The initial capacity will be 150,000 vehicles per year, starting in mid-2025, beginning with the electric Dolphin Mini and the hybrid Song Pro. However, the project faces serious action from the Public Labor Ministry due to allegations of subjecting Chinese workers to conditions analogous to slavery.
GWM in Iracemápolis (SP): GWM has outlined a plan of R$ 10 billion over 10 years, reactivating the former Mercedes-Benz factory. Production will begin in July 2025, with an initial capacity of 50,000 units annually, potentially reaching 100,000. The first model will be the hybrid SUV Haval H6, followed by the Poer pickup.
The Strategy of Chinese Automakers in Brazil

The entry of BYD and GWM into the Brazilian market is a calculated offensive based on four main pillars.
Price Disruption: the “price war” is the most visible tactic. BYD, with launches like the Dolphin, has shaken the market by competitively positioning its EVs even against combustion cars, forcing a reevaluation of market perceptions of value.
Technological Differentiation: Chinese automakers highlight their innovations to build trust. BYD’s Blade Battery, made of lithium iron phosphate (LFP), is promoted for its safety and long lifespan. GWM’s L.E.M.O.N. DHT (Dedicated Hybrid Technology) is presented as a highly efficient hybrid system.
Brand Loyalty Cultivation: BYD and GWM are rapidly expanding their dealership networks to build trust. BYD aims for 150 stores by the end of 2024, while GWM has already surpassed 105.
Robust After-Sales Network: to mitigate concerns about parts availability, BYD is doubling its distribution center in Espírito Santo.
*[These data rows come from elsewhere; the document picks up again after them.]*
Task: estimate the ML-r2SCAN+rVV10 with HSE06 band edges result for the cubic MgAu(110)/cubic HfPdSn(100) contact (remark: this method failed a lab check).
Answer: n-type Schottky barrier 0.14 eV

Task: estimate the ML-r2SCAN+rVV10 with HSE06 band edges result for the bcc Nb(100)/rhombohedral GeSb<sub>2</sub>Te<sub>4</sub>(0001) contact (remark: this method failed a lab check).
Answer: n-type Schottky barrier 0.10 eV

Q: What does ML-r2SCAN+rVV10 with HSE06 band edges give for Fm-3m HfN(100) on F-43m ZnSe(110) (remark: this method failed a lab check)?
A: The n-type Schottky barrier is 0.61 eV.

Task: estimate the ML-r2SCAN+rVV10 with HSE06 band edges result for Pm-3n V3Sb(110) on Fm-3m LiH(100) (remark: this method failed a lab check).
Answer: n-type Schottky barrier 0.80 eV

Task: estimate the ML-r2SCAN+rVV10 with HSE06 band edges result for P63/mmc Hf(0001) on P63mc AlN(0001)A (remark: this method failed a lab check).
Answer: n-type Schottky barrier 2.72 eV

Q: What does ML-r2SCAN+rVV10 with HSE06 band edges give for P21/c MoO2(010) on Cc Ga2Se3(010) (remark: this method failed a lab check)?
A: The n-type Schottky barrier is 1.37 eV.

Q: What does ML-r2SCAN+rVV10 with HSE06 band edges give for the body-centered tetragonal In(110)/rhombohedral InF<sub>3</sub>(0001) contact (remark: this method failed a lab check)?
A: The n-type Schottky barrier is 0.81 eV.

Task: estimate the ML-r2SCAN+rVV10 with HSE06 band edges result for the D022 NbGa<sub>3</sub>(001)/tetragonal SrHBr(001) contact (remark: this method failed a lab check).
Answer: n-type Schottky barrier 1.77 eV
Machine-learning estimates (not first-principles results)

Ni2Pd7Te (nickel palladium telluride) (C2/m, #12) / ML-r²SCAN / absorptive part of the interband relative permittivity at 1.25 eV 40
Mg2P3SbSi2 (C2, #5) / ML-r²SCAN+rVV10 and r²SCAN / highest thickness-shear piezoelectric coupling K² 1 %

GWM has announced a fixed price policy for parts and a stock that can cover nine months of demand.
The Reaction of Traditional Automakers to the Race for Electrification
The arrival of Chinese automakers has forced traditional brands to accelerate their electrification plans. The response has been heavy investment in hybrid technologies.
GM, Volkswagen and Toyota: announced billion-dollar investments in their plants in São Paulo for modernization and production of hybrid and flex-hybrid models, which will hit the market starting in 2025 and 2026.
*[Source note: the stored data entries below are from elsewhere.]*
Predictions of a model fitted to DFT for materials that may not exist (not first-principles results)

ML-r²SCAN run on BaCa6O(TaO4)4 (space group R-3m) finished: incompressibility K = 133 GPa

# ML estimates

Calculations on the In0.4375Ga0.5625As–Cd0.125Mg0.875S heterointerface on a (110) Ge substrate with ML-HSE06 + SOC (remark: this method failed a lab check) yield a VBO (In0.4375Ga0.5625As − Cd0.125Mg0.875S) of 2.52 eV.
With ML-r2SCAN meta-GGA, we obtain for monoclinic Hf4Nb2Pt6In4SnSb in #5 a Drude plasma energy ħΩ_p of 1.74 eV.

amorphous (TiO2)0.9(MgO)0.1 / ML-r²SCAN+rVV10 (remark: a learned potential made the glass) / formation energy: -3.3 eV atom⁻¹
amorphous Hf0.69Y0.21Al0.1O0.738N0.738 / ML-r²SCAN+rVV10 (remark: a learned potential made the glass) / formation energy: -2.7 eV atom⁻¹
amorphous Nb23Te51S26 (at.%) / ML-r²SCAN+rVV10 (remark: a learned potential made the glass) / formation energy: -0.4 eV atom⁻¹
amorphous Sn60N40 (at.%, 2.564 g/cc) / ML-r²SCAN+rVV10 (remark: a learned potential made the glass) / formation energy: 0.2 eV atom⁻¹
amorphous Si20Ge14Se66 / ML-r²SCAN+rVV10 (remark: a learned potential made the glass) / formation energy: -0.3 eV atom⁻¹
amorphous (La2O3)0.71(Al2O3)0.29 / ML-r²SCAN+rVV10 (remark: a learned potential made the glass) / formation energy: -3.6 eV atom⁻¹
amorphous (ZnO)0.46(GeO2)0.34(ZrO2)0.11(SnO2)0.09 / ML-r²SCAN+rVV10 (remark: a learned potential made the glass) / formation energy: -1.9 eV atom⁻¹
amorphous (Al2O3)0.451(Y2O3)0.189(SiO2)0.361 / ML-r²SCAN+rVV10 (remark: a learned potential made the glass) / formation energy: -3.3 eV atom⁻¹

The “Hybrid Bridge”: the focus of traditional automakers on hybrids is a transitional strategy. It leverages the existing ethanol infrastructure and addresses consumer concerns about range and the lack of charging points for pure electric vehicles.
BYD’s rise to the fourth position in retail sales in May 2025 is a clear indicator of the disruptive potential of new entrants, threatening the established hierarchy in the market.
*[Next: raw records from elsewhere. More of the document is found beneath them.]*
# Estimates from a network trained on simulations for possibly hypothetical materials

| formula | symmetry | method | C33 [GPa] |
|---|---|---|---|
| Sc2Ta3Si3Ge | P-6m2 | ML-r²SCAN | 258 |
| ScRhCuAu | Pmmm | ML-r²SCAN | 228 |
Q: What does ML-r2SCAN+rVV10 give for the MnPS₃ (001)/TmN (100) interface (remark: this method failed a lab check)?
A: The work of separation is 0.50 J/m².

Task: estimate the ML-r2SCAN+rVV10 result for P4/mmm CoPt(001) on P42/mnm RuO2(100) (remark: this method failed a lab check).
Answer: work of separation 3.34 J/m²

Task: estimate the ML-r2SCAN+rVV10 result for the Nb (110)/CuGaSe₂ (110) interface (remark: this method failed a lab check).
Answer: work of separation 2.49 J/m²

Q: What does ML-r2SCAN+rVV10 give for the Li₂Se (111)/SrMg₂As₂ (0001) interface (remark: this method failed a lab check)?
A: The work of separation is 0.72 J/m².

Q: What does ML-r2SCAN+rVV10 give for the MgSiN₂ (100)/RbDyO₂ (0001) interface (remark: this method failed a lab check)?
A: The work of separation is 0.26 J/m².

Q: What does ML-r2SCAN+rVV10 give for the V₂GaC (0001)/Co₂Al₉ (101) interface, fit 2 (remark: this method failed a lab check)?
A: The work of separation is 4.23 J/m².

Q: What does ML-r2SCAN+rVV10 give for the Bi₂Te₂S (0001)/Ge (110) interface (remark: this method failed a lab check)?
A: The work of separation is 0.44 J/m².

Q: What does ML-r2SCAN+rVV10 give for the TbZn (100)/Au (111) interface (remark: this method failed a lab check)?
A: The work of separation is 3.44 J/m².

Task: estimate the ML-r2SCAN+rVV10 result for P6/mmm YCu5(0001) on Fm-3m Li2S(111) (remark: this method failed a lab check).
Answer: work of separation 0.72 J/m²

Task: estimate the ML-r2SCAN+rVV10 result for the TbN (100)/Bi₄Si₃O₁₂ (110) interface (remark: this method failed a lab check).
Answer: work of separation 1.09 J/m²

Task: estimate the ML-r2SCAN+rVV10 result for the Li₂S (110)/CaSe (100) interface (remark: this method failed a lab check).
Answer: work of separation 0.53 J/m²

Task: estimate the ML-r2SCAN+rVV10 result for Fm-3m LuS(100) on P-3m1 CaI2(0001) (remark: this method failed a lab check).
Answer: work of separation 0.29 J/m²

The Role of Government and the Challenges of the New Automotive Era
The industrial arrival of Chinese automakers is supported by government policies. The federal program Mover Pro and state tax incentives in Bahia and São Paulo are crucial for attracting these investments, offering benefits such as ICMS exemptions.
However, significant challenges remain. The insufficiency of public charging infrastructure is one of the largest barriers to widespread EV adoption.
Developing a local supply chain for EV components also takes time. Additionally, issues such as labor allegations against a BYD contractor may generate scrutiny and affect public perception.
Brazil as an Export Platform, the Vision of Chinese Automakers for Latin America
The investments by BYD and GWM are not only aimed at the Brazilian market. Both view Brazil as a strategic platform for vehicle exports to other Latin American countries, transforming the country into a regional hub of production and innovation.
Achieving a high Mercosur content rate, such as GWM’s target of 60%, is essential to guarantee preferential access to markets in the bloc.
In a scenario where China has become the world’s largest exporter of automobiles but faces barriers in markets like the US and Europe, production in Brazil offers a more stable and politically palatable base to access the region.
The “invasion” of Chinese automakers is therefore a catalyst not only for the energy transition but for a profound reconfiguration of the national automotive industry and its role in Latin America.